(1.) Motor Accident Claims Tribunal, Anantnag (the District and Sessions Judge) awarded compensation of Rs. 2,40,000/- with 6% interest less by the amount paid by way of interim relief w. e. from the date of institution of the claim on 15-3-1980 till the amount is deposited in the Court with condition that half the amount of interest awarded shall be recovered from the owner of the vehicle respondent No. 3. This award is under challenge in this appeal filed by the United India Insurance Co., the insurer.

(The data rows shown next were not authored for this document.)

Relaxed surfaces of BLi2NO (Pmmn)

Miller indices refer to the conventional cell with roughly a = 6.7 Å, b = 5.2 Å, c = 4.8 Å. A slab's termination, or an adsorbate's site, needn't be the most stable one. Unless it was free, the lattice is the bulk crystal's, which may come from another functional.

A (111) slab (16 B, 32 Li, 16 N and 16 O atoms), relaxed in r2SCAN:
80
Lattice="7.163 0 0 3.15 7.6922 0 0 0 25.5807" pbc="T T F"
Li 7.472 1.677 7.131
Li 8.942 5.695 7.132
N 3.359 0.327 7.218
Li 4.053 2.201 7.249
O 5.88 2.648 7.331
Li 5.276 6.454 7.304
N 8.018 3.846 7.644
O 3.435 6.231 7.613
B 6.529 3.767 7.748
B 7.548 7.568 7.885
B 1.875 3.411 8.395
O 5.883 4.814 8.357
Li 4.015 4.823 8.632
O 0.383 0.7 8.728
Li 2.278 0.99 8.719
B 2.971 7.053 8.689
N 8.528 7.105 8.709
Li 5.871 1.503 8.917
N 2.965 3.057 9.061
Li 7.476 5.445 9.173
Li 5.86 4.053 10.234
N 3.407 6.301 10.189
Li 4.368 0.108 10.393
Li 0.873 0.676 10.535
O 2.74 0.991 10.518
B 3.291 2.317 10.536
Li 2.254 4.596 10.563
N 4.945 2.234 10.661
O 7.525 4.6 10.832
B 4.448 5.923 10.929
B 5.88 1.784 11.509
O 2.772 3.147 11.587
Li 8.06 3.137 11.83
N 5.373 5.475 11.793
Li 9.424 6.99 11.836
B 7.025 5.406 11.921
O 7.55 6.745 11.956
Li 5.914 7.617 12.068
N 6.943 1.396 12.219
Li 4.381 3.708 12.288
Li 2.782 2.34 13.293
N 7.383 4.653 13.362
Li 4.399 6.124 13.513
O 9.926 6.996 13.625
B 7.301 0.643 13.659
Li 8.052 6.751 13.745
N 1.79 0.574 13.788
Li 6.266 2.912 13.751
O 4.391 2.902 13.994
B 8.446 4.265 14.071
B 2.715 0.126 14.652
O 6.801 1.449 14.749
N 2.218 3.815 14.92
Li 4.909 1.453 15.018
B 3.872 3.732 15.045
Li 6.29 5.373 15.046
O 4.423 5.058 15.063
Li 2.795 5.941 15.188
Li 1.303 1.996 15.346
N 6.906 7.44 15.392
Li 6.85 0.604 16.408
N 4.198 2.992 16.52
Li 8.455 4.546 16.664
Li 3.148 1.225 16.949
Li 4.885 5.059 16.862
O 6.78 5.349 16.853
N 8.948 6.636 16.872
B 7.342 6.688 16.891
O 1.28 1.235 17.224
B 5.288 2.638 17.186
B 2.765 6.173 17.695
B 7.797 2.282 17.833
N 6.308 2.203 17.937
O 6.878 7.51 17.968
O 8.446 3.401 18.25
Li 3.11 3.848 18.332
Li 5.037 7.287 18.277
Li 5.384 0.354 18.449
Li 6.854 4.372 18.45
N 3.804 5.722 18.362

A (011) slab (12 B, 24 Li, 12 N and 12 O atoms), relaxed in r2SCAN:
60
Lattice="6.8212 0 0 0 7.163 0 0 0 24.5177" pbc="T T F"
B 1.705 0.756 7.505
N 1.705 6.427 7.482
O 0.5 1.386 7.591
O 2.911 1.386 7.591
Li 0.126 3.18 7.741
Li 3.285 3.18 7.741
Li 3.631 6.886 7.907
Li 6.601 6.886 7.907
B 1.705 5.334 8.234
N 5.116 3.781 8.532
N 1.705 4.186 8.912
B 5.116 2.747 9.364
Li 0.269 1.336 9.539
Li 3.142 1.336 9.539
Li 3.778 4.896 9.585
Li 6.454 4.896 9.585
O 3.91 6.802 9.749
O 6.322 6.802 9.749
N 5.116 1.778 10.304
B 5.116 0.154 10.364
B 1.705 3.871 10.567
N 1.705 2.228 10.746
O 0.499 4.407 11.143
O 2.912 4.407 11.143
Li 0.334 6.284 11.345
Li 3.077 6.284 11.345
Li 3.756 2.789 11.502
Li 6.476 2.789 11.502
B 1.705 1.306 11.715
N 5.116 6.914 11.986
N 1.705 0.249 12.532
B 5.116 5.857 12.802
Li 0.345 4.374 13.016
Li 3.065 4.374 13.016
Li 3.744 0.879 13.173
Li 6.488 0.879 13.173
O 3.909 2.756 13.374
O 6.323 2.756 13.374
N 5.116 4.935 13.772
B 5.116 3.292 13.951
N 1.705 5.385 14.213
B 1.705 7.009 14.154
O 0.499 0.361 14.769
O 2.912 0.361 14.769
Li 0.368 2.267 14.932
Li 3.043 2.267 14.932
Li 3.679 5.827 14.978
Li 6.553 5.827 14.978
B 1.705 4.416 15.154
N 5.116 2.977 15.606
N 1.705 3.382 15.986
B 5.116 1.829 16.284
Li 0.22 0.277 16.611
Li 3.19 0.277 16.611
Li 3.537 3.983 16.777
Li 6.695 3.983 16.777
O 3.91 5.777 16.926
O 6.322 5.777 16.926
N 5.116 0.736 17.036
B 5.116 6.407 17.013

Relaxed structures: Ga2Al3

In Ga2Al3, every Ga atom was replaced by Si or Zn. Each began in the structure of Ga2Al3, and the atoms and the lattice relaxed within its symmetry.

Ga2Al3 (R-3m), relaxed in LDA (VASP):
{"group": "R-3m", "cell": {"a": 2.89, "c": 33.628}, "sites": [["Al", "3a", 0, 0, 0], ["Al", "6c", 0, 0, 0.1999], ["Ga", "6c", 0, 0, 0.3998]]}

Ga2Al3 (R-3m), relaxed in r2SCAN+SOC (our DFT code):
{"group": "R-3m", "cell": {"a": 2.902, "c": 33.732}, "sites": [["Al", "3a", 0, 0, 0], ["Al", "6c", 0, 0, 0.1997], ["Ga", "6c", 0, 0, 0.3998]]}

Ga2Al3 (R-3m), relaxed in BLYP (SIESTA):
{"group": "R-3m", "cell": {"a": 3.065, "c": 35.857}, "sites": [["Al", "3a", 0, 0, 0], ["Al", "6c", 0, 0, 0.1983], ["Ga", "6c", 0, 0, 0.402]]}

Si2Al3 (R-3m), unstable to distortion according to a learned potential, relaxed in r2SCAN (our DFT code):
{"group": "R-3m", "cell": {"a": 2.777, "c": 33.662}, "sites": [["Al", "3a", 0, 0, 0], ["Al", "6c", 0, 0, 0.2009], ["Si", "6c", 0, 0, 0.399]]}

Si2Al3 (R-3m), unstable to distortion according to a learned potential, relaxed in PBEsol (our DFT code):
{"group": "R-3m", "cell": {"a": 2.789, "c": 33.902}, "sites": [["Al", "3a", 0, 0, 0], ["Al", "6c", 0, 0, 0.201], ["Si", "6c", 0, 0, 0.3991]]}

Si2Al3 (R-3m), unstable to distortion according to a learned potential, relaxed in LDA (VASP):
{"group": "R-3m", "cell": {"a": 2.778, "c": 33.768}, "sites": [["Al", "3a", 0, 0, 0], ["Al", "6c", 0, 0, 0.201], ["Si", "6c", 0, 0, 0.3991]]}

Zn2Al3 (R-3m), relaxed in PBEsol (our DFT code) (doubtful: two programs disagree under PBEsol):
{"group": "R-3m", "cell": {"a": 2.806, "c": 33.997}, "sites": [["Al", "3a", 0, 0, 0], ["Al", "6c", 0, 0, 0.2014], ["Zn", "6c", 0, 0, 0.3988]]}

Zn2Al3 (R-3m), relaxed in LDA (VASP):
{"group": "R-3m", "cell": {"a": 2.788, "c": 33.569}, "sites": [["Al", "3a", 0, 0, 0], ["Al", "6c", 0, 0, 0.2017], ["Zn", "6c", 0, 0, 0.3986]]}

Zn2Al3 (R-3m), relaxed in r2SCAN+SOC (our DFT code):
{"group": "R-3m", "cell": {"a": 2.801, "c": 34.039}, "sites": [["Al", "3a", 0, 0, 0], ["Al", "6c", 0, 0, 0.2012], ["Zn", "6c", 0, 0, 0.399]]}

Zn2Al3 (R-3m), relaxed in BLYP (SIESTA):
{"group": "R-3m", "cell": {"a": 2.896, "c": 34.676}, "sites": [["Al", "3a", 0, 0, 0], ["Al", "6c", 0, 0, 0.2018], ["Zn", "6c", 0, 0, 0.3985]]}

Si2Al3 (R-3m), held on the lattice of Ga2Al3, relaxed in r2SCAN (our DFT code):
{"group": "R-3m", "cell": {"a": 2.902, "c": 33.751}, "sites": [["Al", "3a", 0, 0, 0], ["Al", "6c", 0, 0, 0.2013], ["Si", "6c", 0, 0, 0.3986]]}

Si2Al3 (R-3m), held on the lattice of Ga2Al3, relaxed in PBEsol (our DFT code):
{"group": "R-3m", "cell": {"a": 2.903, "c": 34.133}, "sites": [["Al", "3a", 0, 0, 0], ["Al", "6c", 0, 0, 0.2013], ["Si", "6c", 0, 0, 0.399]]}

Si2Al3 (R-3m), held on the lattice of Ga2Al3, relaxed in LDA (VASP):
{"group": "R-3m", "cell": {"a": 2.89, "c": 33.631}, "sites": [["Al", "3a", 0, 0, 0], ["Al", "6c", 0, 0, 0.2013], ["Si", "6c", 0, 0, 0.3988]]}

(2.) The facts necessary for our purposes briefly stated are that one Mohammad Yaqoob Rather, a Lecturer in Regional Engineering College, Srinagar, died due to vehicular accident on 4-11-1979 at Village Buchroo Tehsil Kulgam, when he was hit by Vehicle bearing Registration mark and number JKB-225 driven rashly and negligently by respondent No. 1. The vehicle is alleged to have been under subsisting Insurance on the above date of accident and the Insurance policy is stated to be issued by the Appellant United India Insurance Co. It merits to be noted that despite the accident having taken place on 4-11-1979, the claim petition was decided only on 16-3-1998, after lapse of over 18 years. The victim in thirtees is succeeded by his four daughters, two sons, widow and mother, though mother died subsequently. The claim was initially lodged with Motor Accident Claims Tribunal, Srinagar, but subsequently with the establishment of Motor Accident Claims Tribunal at Headquarters, this petition was passed on to the Tribunal at Anantnag in June, 1988. After framing the issues, allowing parties to lead evidence, recording parties evidence and hearing the arguments, the Claim Tribunal awarded in all compensation of Rs. 2,40,000/- after applying a multiplier of 12 to the loss of dependency to the claimants and on establishment of the average age to which the victim would have lived/the period claimants would have depended on the deceased, the lone bread earner of the family.
(3.) The appellant's counsel assails the impugned order and award of compensation on various counts. To begin with the counsel contends that the appellant Insurance Co. (respondent No. 5 before M.A.C.T.) is not at all liable for the reason that no subsisting Insurance policy issued by the appellant covered the accident in question and death to the third party as in this case. The claimants have not proved that the vehicle in question was actually covered by any Insurance. The claimants cannot be indemnified for death of the victim Mohammad Yaqoob Rather, as claim liability based on Insurance cover issued by the respondent No. 5, is not at all proved. The counsel further submits that if for a moment the appellant Co. is liable, then the liability of Insurance Co. to third party risk as in this case was only to the extent of Rs. 25,000/- under the Motor Vehicles Act of 1939, in so far as the Act of 1939 was applicable on the date of accident. The amending Act which deleted the above- said limited liability of Insurance Co. in respect of the third party, was not in force on the date of accidents, therefore, at the best the liability of the Insurance Co. is to the extent of Rs. 25,000/-.